A team comprising Texas Computer Science (TXCS) Ph.D. student Santhosh Ramakrishnan, postdoctoral researcher Ziad Al-Halah, and TXCS Professor Kristen Grauman recently won first place in the 2020 Habitat visual navigation challenge held at the Conference on Computer Vision and Pattern Recognition (CVPR).

The event consisted of two challenges: ObjectNav, which required an agent to find a specific object in an unknown environment—such as locating a fireplace in a room—and PointNav, which required an agent to navigate to a target coordinate in an unknown environment. ObjectNav focused on recognizing objects and commonsense reasoning about object semantics, like knowing that a fireplace is typically located in the living room. PointNav, in comparison, focused on simulation realism and sim2real predictivity: the ability to predict a model's navigational performance when used by a real-robot by examining its performance in a simulation. The TXCS team won the PointNav side of the challenge.

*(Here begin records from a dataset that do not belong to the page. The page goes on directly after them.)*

DFT results

r2SCAN with hybrid band edges gives the HfO₁.₂₂N₀.₅₂/4H-SiC heterojunction (remark: a learned potential made the glass) a valence band discontinuity (barrier for holes) of 1.06 eV.
r2SCAN with HSE06 band edges gives a Tc₃Pt/ZrO₂ gate stack (remark: a learned potential made the glass; doubtful) a barrier height Φ_Bp of 3.458 eV.
r2SCAN with HSE06 band edges predicts that Ru3Ag on amorphous HfO2 (remark: a learned potential made the glass; doubtful) has a barrier height Φ_Bp of 3.553 eV.
r2SCAN with HSE06 band edges gives a crystalline Au₃Ta/ZrO₂ gate stack, with 2 O/nm² at the interface (remark: a learned potential made the glass; doubtful) a barrier height Φ_Bp of 3.401 eV.
r2SCAN with hybrid band edges predicts that the GaLaO₃/4H-SiC heterojunction (remark: a learned potential made the glass) has a valence band discontinuity (barrier for holes) of 2.045 eV.
r2SCAN with HSE06 band edges gives crystalline NbPt on amorphous ZrO2 (remark: a learned potential made the glass; doubtful) a barrier height Φ_Bp of 3.771 eV.
r2SCAN with hybrid band edges gives the Ba₀.₅Si₀.₅O₁.₂₉N₀.₁₄/GaN heterojunction (remark: a learned potential made the glass) a valence band discontinuity (barrier for holes) of 0.36 eV.
r2SCAN with hybrid band edges predicts that the Hf₀.₇Ge₀.₃O₂/GaN heterojunction (remark: a learned potential made the glass) has a valence band discontinuity (barrier for holes) of 1.042 eV.
r2SCAN with HSE06 band edges predicts that a crystalline Ni₃Nb/Al₂O₃ gate stack (remark: a learned potential made the glass; doubtful) has a barrier height Φ_Bp of 4.094 eV.
r2SCAN with hybrid band edges gives the In₀.₇B₀.₃O₁.₀₉N₀.₂₇/4H-SiC heterojunction (remark: a learned potential made the glass) a valence band discontinuity (barrier for holes) of 1.411 eV.
r2SCAN with HSE06 band edges gives Zr on amorphous HfO2 (remark: a learned potential made the glass; doubtful) a barrier height Φ_Bp of 4.371 eV.
r2SCAN with hybrid band edges gives the Si₀.₉Ta₀.₁O₁.₄₉N₀.₃₇/GaN heterojunction (remark: a learned potential made the glass) a valence band discontinuity (barrier for holes) of 0.557 eV.
r2SCAN+rVV10 with HSE06 band edges predicts that an AlB2-type YSi₂(101̄0) contact on orthorhombic PbCl₂(100) (remark: this method failed a lab check: a barrier's change between two metals on one substrate) has a barrier height Φ_Bp of 3.47 eV.
r2SCAN with HSE06 band edges gives a Ta₃Pd/ZrO₂ gate stack (remark: a learned potential made the glass; doubtful) a barrier height Φ_Bp of 3.949 eV.
r2SCAN with HSE06 band edges predicts that a largely disordered PtTi/HfO₂ gate stack, with 4.5 O/nm² at the interface (remark: a learned potential made the glass; doubtful) has a barrier height Φ_Bp of 3.849 eV.
r2SCAN with hybrid band edges predicts that the Y₀.₈Zr₀.₂O₀.₉₇N₀.₄₂/GaN heterojunction (remark: a learned potential made the glass) has a valence band discontinuity (barrier for holes) of -0.40 eV.
r2SCAN with dielectric-dependent hybrid r2SCAN band edges gives amorphous SiO2 on GaN(10-10) (remark: a learned potential made the glass; not checked against measurements) a valence band discontinuity (barrier for holes) of 2.61 eV and an internal photoemission barrier of 7.06 eV. Experiment gives the interface of GaN with SiO2 a valence band offset of 2 eV (GaN's edge is the higher, MBE film, in situ XPS/UPS).
r2SCAN with HSE06 band edges gives a crystalline Mo₃Ta/ZrO₂ gate stack, with 2 O/nm² at the interface (remark: a learned potential made the glass; doubtful) a barrier height Φ_Bp of 3.954 eV.
r2SCAN+rVV10 with HSE06 band edges gives Im-3m Nb(110) on Pbca PdSe2(001) (remark: this method failed a lab check: a barrier's change between two metals on one substrate) a barrier height Φ_Bp of 0.24 eV.
r2SCAN+rVV10 with HSE06 band edges gives single-layer BiOI/TaN(110) (remark: the sheet didn't stay whole; this method failed a lab check: a barrier's change between two contacts, against spectra) a barrier height Φ_Bp of 2.703 eV.
r2SCAN with hybrid band edges predicts that the Al₀.₉In₀.₁O₁.₂₉N₀.₁₄/GaN heterojunction (remark: a learned potential made the glass) has a valence band discontinuity (barrier for holes) of 0.916 eV.
r2SCAN with HSE06 band edges predicts that a CaIr/ZrO₂ gate stack (remark: a learned potential made the glass; doubtful) has a barrier height Φ_Bp of 4.314 eV.
r2SCAN with HSE06 band edges predicts that a crystalline MoScN₂/HfO₂ gate stack, with 2 O/nm² at the interface (remark: a learned potential made the glass; doubtful) has a barrier height Φ_Bp of 3.177 eV.
r2SCAN with HSE06 band edges predicts that a crystalline Zn/HfO₂ gate stack (remark: a learned potential made the glass; doubtful) has a barrier height Φ_Bp of 3.919 eV.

r2SCAN + T-matrix and Boltzmann transport gives gold in an interstitial position (Au_i) in diamond-cubic germanium (charge +1, no free-carrier scattering, 1e20 defects/cm³, 300 K, relaxation-time approximation) (remark: this method missed its lab check on dopants that give free carriers; rough, as an atom is too loosely held to be harmonic) a vibrational frequency below which modes carry 50% of the phonon heat flux of 0.85 THz and a phonon mean free path at 50% cumulative thermal conductivity of 620 nm.
HSE06 on r2SCAN geometries gives an O atom (bonded to 2 In and 2 Zn; 3.49 Å from the defect) at an O vacancy holding one H (charge -1; as H on metal; the missing O was bonded to 1 Ga and 2 Zn; nearest metals Zn at 1.6 Å, Zn at 1.7 Å, Zn at 2.1 Å, Zn at 2.2 Å and Zn at 3.3 Å) in non-crystalline In–Ga–Zn oxide with [In]:[Ga]:[Zn] = 1:1:4 (remark: such values missed their lab check; a learned potential made the glass; it may ionize in a larger cell; metals trap two of the electrons, and in HSE06 such forms are almost never as stable as charge +1; includes a lasting rearrangement of the glass) an electric quadrupole coupling constant C_Q of the O-17 nucleus of -1.99 MHz.
RPBE on r2SCAN geometries predicts that iron diffusion via vacancies in iridium [Fm-3m] (on Ir's site, paired with a vacancy of Ir) (remark: the same calculation in r2SCAN missed its lab check on differences between solutes) has a diffusion activation energy at the equilibrium vacancy concentration of 3.78 eV and an activation energy of diffusion at a fixed vacancy concentration of 2.30 eV.
CCSD(T)//ωB97X-D3(BJ) predicts that the gas-phase dissociative electron attachment e⁻ + ZnMe(GeH3) → ZnMe + GeH3⁻ (remark: not checked against measurements) has a minimum energy thermochemically required for the reaction at 0 K of 1.37 eV.
r2SCAN+rVV10 gives a C atom (in C13H17HfO; bonded to 3 C and Hf; one of 2 alike) of reacted Hf(MeCp)2Me(OMe) (split into C13H17HfO (on Ru) and CH3 (on Ru)) on bare Ru(0001) surface (coverage 0.63 per nm²) (remark: other products may be lower) a minimum C–C bond length of 1.42 angstrom, a largest bonded C–C distance of 1.49 angstrom, an internuclear distance of the carbon-hafnium bond of 2.63 angstrom and a vertical distance above the highest heavy atom of the adsorbate-free surface of 3.5 angstrom.
DFT (PBEsol) predicts that cluster of 3 Cu atoms on Si(111) terminated by a single H on each top Si atom (lowest form found, unreacted with the surface) (remark: the same calculation in r2SCAN+rVV10 missed its lab check; an atom lies within the surface; includes the cost of raising sunken adatoms to the surface; rests on an intact structure that is metastable against reacting with the surface) has a binding energy per atom relative to isolated adatoms (positive = bound) of -0.08 eV and a ΔE for detaching one adatom to infinite separation on the surface of 0.54 eV.
r2SCAN+rVV10 predicts that dicobalt hexacarbonyl tert-butylacetylene adsorbed on hydroxylated α-Al2O3(0001), with 15.3 bridging OH per nm² (coverage 0.73 per nm², intact) has a net atoms-in-molecules (Bader) charge on the adsorbate of -0.03 e and an E_vac(after adsorption) − E_vac(before adsorption) of 0.29 eV.
RPBE//r2SCAN+rVV10 gives a full inhibitor layer of (dimethylamino)trimethylsilane (bound by SiMe3(NMe2) → SiC5H14N* + ½ H2) on bare Cu(100) (1.01 nm² cell, 2.0 molecules per nm²) (remark: r2SCAN+rVV10 missed its lab check on layers' densities and losses; the full layer is unfavourable at 200 °C and 100 Pa) a reaction energy per molecule, averaged over the layer of 1.70 eV and a reaction energy for returning the most weakly bound molecule to the layer of 1.90 eV.
r2SCAN+rVV10 predicts that a short-circuited TiN(111)/Ga0.67Sc0.33N(0001)/TiN(111) capacitor with a wurtzite film and Ti-terminated electrodes (8 cation planes thick, ordered alloy with zigzag chains of the rarer cation, rock-salt TiN strained to fit the film, single domain, at the interface that the polarization points toward) (remark: not checked against measurements; an interface reacted; the film reconstructed here) has an areal density of Sc(film)–Ti(electrode) contacts of 10.6 per nm², a closest Sc(film)···Ti(electrode) contact of 3.00 angstrom and a mean interfacial bond length between film Sc and electrode Ti of 3.02 angstrom.
r2SCAN-D4/SMD//B3LYP-D4 gives the aqueous cleavage of the In-O bond of In(OH)2(H2O)-OSn(OH)3 (a cluster model of an oxide of In, Ga, Zn or Sn, such as IGZO or ITO) by HF (3 further explicit waters, etchant at 1 mol/L, a path on which the metal first binds the new group) (remark: this method missed its lab check; the metal has fewer neighbors than in many solids, so may react far more easily than its film; the metal may hold too few waters; ωB97M-V's barriers on metals are below measured ones; forms with a further bridge, which can be much lower, were left out) a maximum Gibbs energy rise from the reactants or any minimum to a later transition state at 25 °C of 43.9 kJ mol⁻¹ and a log10 of the Eyring rate constant per bond (s⁻¹) at 25 °C and 1 M etchant of 5.1.
HISS + one-dimensional multiphonon theory with HSE06 coupling gives a molybdenum-on-zirconium substitution (MoZr) in monoclinic zirconium(IV) oxide (net spin 1 μB at charge +1 and 2 μB at charge 0) (remark: the host also self-traps holes; from an extrapolated curve; such values missed their lab check badly, and real capture can be far faster) a hole capture cross section by direct multiphonon emission at 300 K for the defect in charge state 0 of 1.1e-22 cm².
LC-ωPBE-D3(BJ)/SMD//B3LYP-D4 predicts that the aqueous cleavage of the Si-Cl bond of SiCl3-Cl by water (helped by HF) (3 further explicit waters, etchant at 1 mol/L, a second alternative to the lowest path found, associative path) (remark: this method missed its lab check) has a maximum Gibbs energy rise from the reactants or any minimum to a later transition state at 25 °C of 61.3 kJ mol⁻¹.
r2SCAN-D4/SMD//B3LYP-D4 predicts that the cleavage of the Ga–Sb bond by HBr in water for the GaCl2(H2O)-SbH2 cluster model of GaSb (3 further explicit waters, etchant at 1 mol/L, its parts already together, a path on which the metal first binds the new group) (remark: this method missed its lab check; the metal has fewer neighbors than in many solids, so may react far more easily than its film; the metal may hold too few waters; ωB97M-V's barriers on metals are below measured ones) has a maximum Gibbs energy rise from the reactants or any minimum to a later transition state at 25 °C of 67.9 kJ mol⁻¹ and a log10 of the per-bond transition state theory rate in s⁻¹ at 25 °C with 1 M preformed etchant complex of 0.9.
LAK gives Al2NiSc [Cmcm] (remark: not checked against measurements) an areal ballistic conductance for transport normal to the (111) plane of 0.521 ×10¹⁵ S/m² and a ballistic conductance per area, mean over all planes of 0.471 ×10¹⁵ S/m².
DFT (r2SCAN) gives an O atom (bonded to 1 Ga and 3 Zn; 2.94 Å from the defect) at interstitial H (charge -1; as H on metal; nearest metals Zn at 1.8 Å, Zn at 2.0 Å, Ga at 2.0 Å, Ga at 2.8 Å and Zn at 3.1 Å) in a-InGaZnO4 (cooling rate 3 K/ps) (remark: such values missed their lab check; a learned potential made the glass; usually not the lowest form at this charge) an electric quadrupole coupling constant C_Q of the O-17 nucleus of -3.12 MHz and a quadrupole asymmetry parameter η of 0.17.
r2SCAN+rVV10//rev-vdW-DF2 predicts that O3 adsorbed on the Rh(111) surface precovered with 2.0 × 10^14 CH2CHCH2/cm² (1.01 nm² cell) (remark: the same calculation in rev-vdW-DF2 missed its lab check on clean surfaces; a stray imaginary mode, so a lower structure may lie near; an adsorbed state may be short-lived; it may split as it lands; the slab's lower magnetic state isn't used) has an adsorption energy E_ads (negative = bound) of -3.32 eV.
HSE06 on r2SCAN geometries predicts that an In atom (bonded to 5 O; 3.21 Å from the defect) at interstitial H (charge -1; as H on metal; nearest metals In at 1.8 Å, Ga at 2.7 Å, Ga at 2.7 Å, Zn at 2.8 Å and Zn at 2.9 Å) in non-crystalline In–Ga–Zn oxide with [In]:[Ga]:[Zn] = 1:3:2 (remark: such values missed their lab check, which had only other elements; a learned potential made the glass; usually not the lowest form at this charge) has a ¹¹⁵In NMR quadrupolar coupling parameter C_Q of 286 MHz.
RPBE predicts that regular Si-O bond near the a-ZrO2/a-SiO2 interface (1.4 Å into the amorphous SiO2 from interface 1, total charge 0, reaction: Si-O + H2 → Si-H + H-O) (remark: one path at one site in one model; not checked against measurements) has a forward activation energy of 3.87 eV.
CCSD(T)//ωB97X-D3(BJ) predicts that ion-pair production in the gas phase (e + Al(CF3)Cl → AlCl⁺ + CF3⁻ + e) (remark: not checked against measurements) has a minimum energy thermochemically required for the reaction at 0 K of 8.74 eV.
rev-vdW-DF2 gives the reaction Mo(C6H6)2* → Mo(cyclo[CCHCHCHCHCH])(C6H6)* + H* on Mo(110) precovered with 11.4 O per nm² (1.75 nm² cell) (remark: this method missed its lab check on clean surfaces' barriers; the layer has a lower arrangement that the search missed; the barrier may be too high, as the path starts above the reactants' lowest state; the layer rearranges into a higher form than its reference, and a lower one may exist) an ETS relative to the gas-phase reactant of -0.58 eV.
a mean-field microkinetic model on RPBE//rev-vdW-DF2 (worse than guessing on published processes) predicts that the Ni(acac)2/SiH3N(CH3)2 thermal ALD process for NiSi2 on Si-terminated NiSi2(111) (doses: 10 Pa for 2 s then 100 Pa for 10 s, with 5 s purges, acac: acetylacetonate) (remark: this model missed its lab check; the model has no sink for the precursor's carbon, so any that stays limits growth; saturation is unsure, as dense layers rebuild the surface; no growth of NiSi2; that may be false, as this functional puts deposition too far uphill) has a net Ni deposition per ALD cycle at 100 °C of 0.00 atoms/nm², a net Si deposition per ALD cycle at 100 °C of 0.00 atoms/nm², a net Ni deposition per ALD cycle at 200 °C of 0.00 atoms/nm², a net Si deposition per ALD cycle at 200 °C of 0.00 atoms/nm², a net Ni deposition per ALD cycle at 300 °C of 0.00 atoms/nm² and a net Si deposition per ALD cycle at 300 °C of 0.00 atoms/nm².
DFT (r2SCAN) gives SiGe:Ga (F-43m, N_Ga = 8.7×10²⁰ cm⁻³, 3.7% of Si sites) (ordered alloy, periodic array of neutral dopants, at the undoped r2SCAN lattice) (remark: the same calculation in HSE06 missed its lab check) a change in m_opt with SOC relative to without SOC (undoped host, RBA, matched hole density) of 8 %.
rev-vdW-DF2//r2SCAN+rVV10 predicts that the reaction BH3(g) + H* → BH2* + H2(g) (exchange with a surface group; the two bonds swap partners) at a surface Si atom on Si(001)-(2×1):H with a single Ge atom directly beneath the reaction site (2.36 nm² cell) (remark: not checked against measurements; other bonds change too) has a reaction energy ΔE, separated reactants → separated products of -0.25 eV.
HSE06 (relaxed in HSE06) predicts that one added water molecule (whole or as two hydroxyls) in amorphous In2O3 (at a site beside a void where it rests at charge 0 as two hydroxyls, with O bonded to In at 2.16 Å, In at 2.29 Å, In at 2.31 Å, and O bonded to In at 2.12 Å, In at 2.24 Å, In at 2.63 Å) (remark: a learned potential made the glass; not checked against measurements, and a related check on crystals missed; one site in one model) has a dissociation energy ΔE_diss (intact molecule → two hydroxyls) of -0.85 eV.
DFT (r2SCAN) predicts that mode I cleavage on (10-10) in carborundum [P6_3mc] (4H polytype, cut between atomic planes 0.89 Å apart, with Si and C outermost on both sides) has an energy per unit area to pull the two half-crystals rigidly apart by 1.05 Å of 4.862 J m⁻², an energy per unit area to pull the two half-crystals rigidly apart by 1.4 Å of 6.187 J m⁻², an energy per unit area to pull the two half-crystals rigidly apart by 1.9 Å of 7.237 J m⁻², an energy per unit area to pull the two half-crystals rigidly apart by 2.6 Å of 7.456 J m⁻², an energy per unit area to pull the two half-crystals rigidly apart by 3.6 Å of 7.536 J m⁻² and an unrelaxed W_sep at large separation of 7.576 J m⁻².
PBE0-D3(BJ)//ωB97X-D3(BJ) gives the process e⁻ + Rh(O2CH)3 → Rh(O2CH)2 + O2CH⁻ (dissociative attachment, gas phase) (remark: not checked against measurements) a minimum energy thermochemically required for the reaction at 0 K of -0.50 eV.
LC-ωPBE-D3(BJ)/SMD//B3LYP-D4 with no outer waters gives the aqueous conversion of [La(HPO4)(H2O)8]⁺ (capped square antiprismatic, singlet, ligand bound by 1 phosphoryl O, protonated at phosphoryl O) to [La(HPO4)(H2O)7]⁺ (dodecahedral, singlet, ligand bound by 1 phosphoryl O, protonated at phosphoryl O) (balanced by liquid water; ligand, in any protonation state: phosphate) (remark: not checked against measurements) a ΔG°(25 °C) of -4.7 kJ mol⁻¹.
r2SCAN+rVV10 predicts that the etch step *Pt + *F → PtF(g) (the Pt is an adatom, and takes F from the terrace) on Pt(111) with 0.9 F per nm² on its terrace (1.07 nm² cell) (remark: not checked against measurements; another form of the site takes a further ligand with no barrier; its electronic state is in doubt; the saddle may be that of another motion) has a reaction barrier of 0.22 eV and an activation energy of the reverse reaction, measured from the adsorbed products of 1.10 eV.
RPA@PBEsol//r2SCAN+rVV10 predicts that HCl adsorbed on the clean Al(111) surface (coverage 0.91 per nm², intact) (remark: not checked against measurements; at best metastable, as a reacted form is lower in r2SCAN+rVV10) has an adsorption energy (negative if bound) of -0.07 eV.
CCSD(T)//ωB97X-D3(BJ) gives the gas-phase dissociative electron attachment e⁻ + ZnEt(OH) → Zn(OH) + C2H5⁻ (remark: not checked against measurements) a minimum energy thermochemically required for the reaction at 0 K of 3.34 eV.
rev-vdW-DF2 gives the reaction SiBr3* → SiBr2* + Br* on Si-terminated C49-TiSi2(021) (axes a < c < b) (remark: not checked against measurements) a reaction energy for separately adsorbed reactants and products of -0.76 eV.
RPBE//rev-vdW-DF2 gives the reaction Al(iPr-amd)Cl2* → Al(iPr-amd)Cl* + Cl* on Al/Ni-terminated NiAl(110) (iPr-amd: N,N'-diisopropylacetamidinate) (remark: the reactant is unbound in this method, so this means little) an activation energy from the adsorbed reactant of 0.11 eV.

Several teams competed against each other as they tried to design a learning agent that can enter an unfamiliar environment and quickly learn how to navigate the space while performing an “intelligent search to find a given location or object.” Ramakrishnan, a third-year Ph.D. student, further explained the challenge: “[the agent] doesn’t have a map of the environment, it knows nothing about it. It’s given [a coordinate] that it needs to get to very quickly, and success is measured by whether or not it reaches the point and how quickly it reaches the point.”

This challenge was serendipitous for Ramakrishnan, who has been working with Professor Grauman for three years and whose research is primarily focused on the intersection of computer vision and reinforcement learning. He worked on “Occupancy Anticipation for Efficient Exploration and Navigation” with the UT Austin Computer Vision Group before entering the challenge. As opposed to the typical approach in visual navigation, which focuses on building a map by documenting what the agent can see, the paper explores a different method: predicting the things that aren’t immediately seen.

Ramakrishnan explained the research in terms of a bedroom. When entering a bedroom, agents could easily perceive objects such as a floor or a bed. But what about objects under the bed, or behind it? “If I’m entering a bedroom and I don’t see everything behind the bed, I can still guess that there’s going to be some amount of floor space behind the bed because I would have to get on it.” This research helps autonomous agents navigate their environment more efficiently by predicting the unseen. The work was ideal for tackling the PointNav challenge. “We thought that we might try out the idea in this particular challenge because it fits well,” he said.

“It was interesting to bridge the gap between work at the research level versus work that needs to function well at the level of competition. You’re competing with people who are working on the same problem at the same time. In such an event, everyone is at their best. The most rewarding part [of entering the challenge] was pushing the boundaries of what a method can do and get the best performance that they could,” Ramakrishnan said.